Veils are really expensive. Well, you can get a really cheap, fingertip-length piece of tulle with some beads glued on it. But if you want something nice, it costs a lot of money. Which it should, in the case of nice, handmade, high-quality veils! Those take a TON of time and effort. Of course, then there’s the ridiculously overpriced crap that people sell, banking on a bride’s liberal spending because it’s her wedding. Either way, you’re in for a big cash ding if you want something fancy without doing it yourself.
I decided on a long veil with a crown and scattered crystals, with lace trim at the bottom but not the sides. I don’t really like huge, poofy, dramatic wedding dresses (they’re gorgeous, just not on me), so I’m relying on the veil for the drama. Plus, in my heart of hearts, I’m still a little enamored with elves and fantasy creatures. I don’t want to do a costume or a theme wedding, but a simple wire-and-crystal circlet nods to my love of fantasy while not being silly about it. I hope.
Time: Lots of time. But only because I hand stitched on itty-bitty crystals with clear nylon invisi-thread over a full yard of material, practically going blind in the process. Not counting the crystals, it probably took less than two hours for everything.
Total cost: ~$19. Which was more than necessary; I bought way too much wire because I went to the store without a clear design in my head. Don’t do that.
~$4 for the tulle (I sprang for the expensive tulle and used a 50% off coupon)
~$9 for the beads
~$.75 for the trim
~$6 for the wire (with a 40% off coupon)
The wire was the most unnecessary expense. I could have easily gotten by with two $2-spools of different gauges (or one, if I weren’t a little scared of the soldering iron) but I overbought like crazy. Oh well, live and learn. The beads, also, could have been less than half as much; I bought far too much of two sizes and ultimately only needed one of the larger size, for the center front of the crown. I count that as a partial win, though, because I really like that center bead. Plus, who doesn’t need a ton of itty bitty beads lying around? Ahem.
The crown is just a simple 4-strand braid made from 18-gauge wire. At each of the center crossings, I used 22-gauge wire to wrap the joints and add a crystal. This added sparkle, structural integrity and hid the wraps. I might go back and solder the other joins to make everything really solid, but it’s good enough. There’s a huge twist at the center back, but the veil covers that pretty well. If I had used larger crystals/beads, I would have threaded them directly onto the braid crossings and avoided the wire wrap. Unfortunately, my wire was too thick to pass two strands through a single bead.
(Confused about how to do a 4-strand braid? This video tutorial from Of Dreams and Seams makes it dead simple.)
The veil itself is one yard of really nice tulle. I used a rotary cutter to even out the edges, and clear nylon invisible thread to attach crystals at random spots as well as the gold-and-white trim at the bottom.
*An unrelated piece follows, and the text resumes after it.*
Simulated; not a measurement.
{"formula": "ScTaSi2O8", "space_group": "I-4m2", "property": "relaxed structure and formation energy", "method": {"name": "r²SCAN", "program": "dft", "known_error": "On oxides and halides in our tests, it missed measured formation enthalpies by 0.07 eV per atom and volumes by 1% on average. Its competing phases and elements may have used any of our builds. Put on one zero, their energies agreed within 0.13 meV per atom in nine of ten, but about one magnetic run in fifty ended in another state."}, "notes": ["A learned potential took the relaxation's first steps, and DFT finished it. No distortion of lower symmetry was looked for, except any that an order of spins or orbitals brings, so the crystal may be unstable against one.", "The values with spin–orbit coupling rest on a further run, with no atom moved. All the others leave it out.", "The hull is built from a list of measured and predicted phases of these elements, in the same method. Most of those were relaxed by a learned potential and then loosely by DFT, which in a few left the potential's cell as it was.", "In our tests the cohesive energies of 22 transition metals missed by 0.4 eV per atom on average, and a compound carries its elements' errors in proportion.", "A label such as Si1 counts that element's sites, in the structure's order.", "Our list of phases has no other structure of this formula, so none was compared.", "In a wide-gap oxide of Ti, V, Nb, Ta, Mo or W, the gap in r²SCAN is typically 0 to 15% below the measured edge of absorption, by our tests."], "structure": {"cell": {"a": 6.485, "c": 5.909}, "sites": [["Sc", "2a", 0, 0, 0], ["Ta", "2c", 0, 0.5, 0.25], ["Si", "2b", 0, 0, 0.5], ["Si", "2d", 0, 0.5, 0.75], ["O", "8i", 0.1928, 0, 0.6751], ["O", "8i", 0.3187, 0, 0.0613]], "relaxed_in": "r²SCAN", "before_relaxation": {"source": "a calculated one from the Alexandria database", "space_group": "I-4m2", "cell": {"a": 6.549, "c": 5.959}, "sites": [["Sc", "2a", 0, 0, 0], ["Ta", "2c", 0, 0.5, 0.25], ["Si", "2b", 0, 0, 0.5], ["Si", "2d", 0, 0.5, 0.75], ["O", "8i", 0.1924, 0, 0.6759], ["O", "8i", 0.3189, 0, 0.0605]]}}, "values": {"formation_energy_eV_per_atom": -3.216, "energy_above_hull_meV_per_atom": 35, "cohesive_energy_eV_per_atom": 6.89, "band_gap_eV": 4.16, "gap_is_direct": false, "least_direct_gap_eV": 4.4, "density_g_per_cm3": 5.48, "volume_Å3_per_atom": 10.35, "magnetic_order": "none", "formation_energy_with_spin_orbit_eV_per_atom": -3.214, "band_gap_with_spin_orbit_eV": 4.15, "least_direct_gap_with_spin_orbit_eV": 4.37, "dimensions_of_bonding": 3, "is_polar": false, "nearest_neighbours_Å": {"Si–O": 1.62, "Ta–O": 2.04, "Sc–O": 2.1}, "neighbours": {"Sc": "8 O (4 at 2.10 and 4 at 2.29 Å)", "Ta": "8 O (4 at 2.04 and 4 at 2.18 Å) [distorted TaO₈ triangular dodecahedron]", "Si1": "4 O at 1.62 Å [SiO₄ tetrahedron, angles 101 to 114°]", "Si2": "4 O at 1.62 Å [SiO₄ tetrahedron, angles 93 to 118°]", "O1": "1 Si at 1.62 Å, 1 Ta at 2.04 Å (Si–O–Ta 153°) and 1 Sc at 2.29 Å", "O2": "1 Si at 1.62 Å, 1 Sc at 2.10 Å and 1 Ta at 2.18 Å"}, "shortest_distances_of_other_pairs_Å": {"Sc–Si": 2.95, "Ta–Si": 2.95, "Sc–Ta": 3.56, "Si–Si": 3.56}, "lowest_mixture_of_other_formulas": [{"formula": "SiO2", "space_group": "P3_221", "share_of_atoms": 0.5, "formation_energy_eV_per_atom": -3.021, "structure_is_from": "the Materials Project"}, {"formula": "ScTaO4", "space_group": "P2/c", "share_of_atoms": 0.5, "formation_energy_eV_per_atom": -3.481, "structure_is_from": "the Materials Project"}], "energy_above_that_mixture_meV_per_atom": 35}, "notes_on_the_results": {"notes": ["Through its 8 O, Sc shares edges with 4 Ta and 2 Si, and corners with 4 Si. Through its 8 O, Ta shares edges with 4 Sc and 2 Si, and corners with 4 Si. Through its 4 O, Si1 shares edges with 2 Sc, and corners with 4 Ta. Through its 4 O, Si2 shares edges with 2 Ta, and corners with 4 Sc.", "The formation energy is relative to hcp Sc (ferromagnetic in r²SCAN, unlike the real metal; the moments lower that metal by about 40 meV per Sc atom), bcc Ta, diamond Si and O₂ molecules.", "No moments survive from a start with parallel spins.", "The band gap is indirect, from Γ to the zone-boundary point k = (0.5, 0.5, 0). The least direct gap lies at Γ. Here k is in the reciprocal axes of the conventional cell."]}, "run_times": {"relaxation_and_ground_state": ["The learned potential PET-MAD, first guess at the structure, which DFT may not use (12 atoms): 11 s on 4 vCPUs (AMD EPYC).", "r²SCAN single point, 3 runs (12 atoms): from 4 s (45 k-points) to 10 s (72 k-points, spin-polarised) on 4 vCPUs (AMD EPYC), summing to 23 s.", "r²SCAN relaxation (12 atoms, 72 k-points, 5 steps): 9 s on 4 vCPUs (AMD EPYC).", "r²SCAN single point with band energies, 3 runs (12 atoms, 72 k-points): from 6 s (bands at 10 k-points) to 10 s (bands at 60 k-points) on 4 vCPUs (AMD EPYC), summing to 23 s.", "r²SCAN+SOC single point with band energies (12 atoms, 45 k-points, bands at 10 k-points): 10 s on 4 vCPUs (AMD EPYC).", "Together these used 5.1 vCPU-minutes."]}}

My wedding will be in the evening (it’s in July, outdoors, in a very hot part of the country), so I wanted something that would catch the lights and glitter whenever the wind moves the veil. I didn’t want to cover it in glitter, because I don’t like glitter, and I didn’t want it to be too overboard, so I found the teeniest, tiniest rainbow-sparkle beads I could and spaced them out over the tulle. After some debate, I ran thread through the top and sewed it to a comb instead of the crown because the weight of the long tulle was dragging the crown at an angle that made my ears stick out.
Originally I was going to use Swarovski crystals, since they seem to be the gold (or crystal, amiright) standard. But guess what? They have lead in them. Yep. Is it a small amount of lead? Yes. Do I want it on my head? Not particularly. That’s part of why I didn’t solder the joins, either; I don’t want to go out and buy non-lead solder material. (Can you tell I watched last weeks’ Cosmos? It reminded me about lead and got me all over-sensitive about stuff.)
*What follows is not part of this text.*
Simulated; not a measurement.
{"formula": "Li4HI5", "space_group": "Cm", "property": "refractive index and optical absorption", "method": {"name": "r²SCAN with spin–orbit coupling, by independent particles, with the shift that would give HSE06's gap without the coupling, and without excitons, local fields or phonons", "program": "dft", "known_error": "In our tests it missed 15 measured gaps of compounds of Tl, Pb or Bi by 0.4 eV on average, mostly too low, and eight refractive indices were 4% too high."}, "notes": ["Each transition is smeared by 0.1 eV, which limits how well an onset is placed.", "Local fields would lower the index and the absorption most for light polarised perpendicular to its layers. In our tests on four layered semiconductors, that index less the one within the layers was 0.2 to 0.6 too high, so a large birefringence may be half the real one, and a small one many times too small or of the wrong sign.", "The onsets share the error of HSE06's gap. In our tests on 150 semiconductors to which it gave 1 to 4 eV, HSE06 missed the measured gap by 0.3 eV on average, and was up to about 1 eV too narrow in ionic ones.", "The remaining notes are on the crystal's structure and ground state.", "The gap of a halide in r²SCAN+rVV10 is typically 25 to 35% too narrow, by our tests.", "With spin–orbit coupling a gap in r²SCAN+rVV10 is usually too narrow, so it needn't be nearer the real one than the gap without."], "values": {"refractive_index_at_long_wavelengths": 1.81, "electronic_permittivity": 3.29, "refractive_index_at_589_nm": 1.86, "refractive_index_at_589_nm_by_polarisation": {"along b": 1.82, "at 42° from a": 1.84, "at 46° from c": 1.92}, "birefringence_at_long_wavelengths": 0.077, "birefringence_at_589_nm": 0.095, "abbe_number": 24, "onset_of_direct_absorption_at_1_per_μm_eV": 3.86, "onset_above_band_gap_eV": 0.16, "onset_of_direct_absorption_at_10_per_μm_eV": 4.21, "direct_absorption_at_589_nm_per_μm": 0, "efficiency_of_an_ideal_solar_cell_0.5_μm_thick_by_direct_absorption_percent": 0.2}, "structure": {"cell": {"a": 7.789, "b": 4.542, "c": 17.655, "beta": 93.33}, "sites": [["Li", "2a", 0, 0, 0], ["Li", "2a", 0.0601, 0, 0.4125], ["Li", "2a", 0.3627, 0, 0.2056], ["Li", "2a", 0.6391, 0, 0.7953], ["H", "2a", 0.8151, 0, 0.5261], ["I", "2a", 0.0026, 0, 0.5723], ["I", "2a", 0.022, 0, 0.1603], ["I", "2a", 0.2976, 0, 0.7473], ["I", "2a", 0.387, 0, 0.3656], ["I", "2a", 0.6592, 0, 0.955]], "relaxed_in": "r²SCAN+rVV10", "starting_structure": "a calculated one from the Alexandria database"}, "ground_state": {"method": "r²SCAN+rVV10", "program": "dft", "energy_above_hull_meV_per_atom": 36, "magnetic_order": "none"}, "notes_on_the_results": {"notes": ["Every transition is moved up by 0.59 eV, which without the coupling would make the least direct gap 4.03 eV, as in HSE06. The coupling narrows r²SCAN's least direct gap by 0.29 eV, to 3.15 eV, which the shift makes 3.74 eV. It narrows r²SCAN's band gap by 0.30 eV, and the same change turns the 4.00 eV in HSE06 into 3.70 eV.", "Some polarisation reaches 1 per μm at 3.80 eV, and at 4.11 eV all of them do, a spread of 0.32 eV. The first polarisation lies at 32° from c and the last along b, 90° apart.", "Up to 11 eV, the mean ε₂, smoothed by 0.1 eV, has peaks of 0.94 at 4.3 eV and 6.9 at 8.5 eV.", "Without the coupling, by the same functional and shift, absorption would reach 1 per μm at 4.12 eV, which is 0.12 eV above its band gap of 4.00 eV; the spread between polarisations would be 0.25 eV; the index at 589 nm would be 1.86; the Abbe number would be 25.3; a film's efficiency would be 0.0%."]}, "run_times": {"this_property": ["r²SCAN single point, 2 runs (10 atoms): 20 s (32 k-points) and 40 s (128 k-points) on 4 vCPUs (Intel Xeon).", "r²SCAN single point with band energies (10 atoms, 32 k-points, bands at 69 k-points): 17 s on 16 vCPUs (Intel Xeon).", "r²SCAN single point with band energies (10 atoms, 32 k-points, bands at 10 k-points): 16 s on 4 vCPUs (Intel Xeon).", "HSE06 single point with band energies (10 atoms, 16 k-points, bands at 4 k-points): 31 s on 16 vCPUs (Intel Xeon).", "r²SCAN+SOC single point with band energies (10 atoms, 32 k-points, with a search for the band edges over many further k-points): 8 s on 16 vCPUs (AMD EPYC).", "r²SCAN+SOC single point with independent-particle optics (10 atoms, 60 k-points, 1,620-point k-mesh for the optics, 208 bands): 8.7 min on 16 vCPUs (Intel Xeon).", "r²SCAN single point with independent-particle optics (10 atoms, 60 k-points, 1,620-point k-mesh for the optics, 104 bands): 94 s on 16 vCPUs (AMD EPYC).", "r²SCAN single point with independent-particle optics (10 atoms, 60 k-points, 104 bands, k·p interpolation between the k-points): 81 s on 4 vCPUs (Intel Xeon).", "Together these used 3.2 vCPU-hours."]}}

I didn’t add a blusher, because that is the problematic part of the veil for me. It’s the part that’s supposed to protect the bride’s beauty (and provide plot devices for Shakespeare and George R.R. Martin), symbolize the uncovering/losing of her virginity, and all that awkward stuff. So I guess technically it’s not really a veil anymore, is it? Well, I’m not sure what else to call it. “Gathered piece of floaty fabric stuck on the back of my head” just doesn’t have the same ring to it.
Overall I’m very happy with the effect. And $20 for a waltz-length veil isn’t bad! Even though I could have spent less than $10.
Bonus: Because of my over-buying, I was able to make a crown for the Male Compatriot, too! He’s not sure if he’ll wear it or not, but again, it’s nice to have options. His crown is just a normal, three-strand braid of wire, with two strands of wire held together as one. Easy peasy.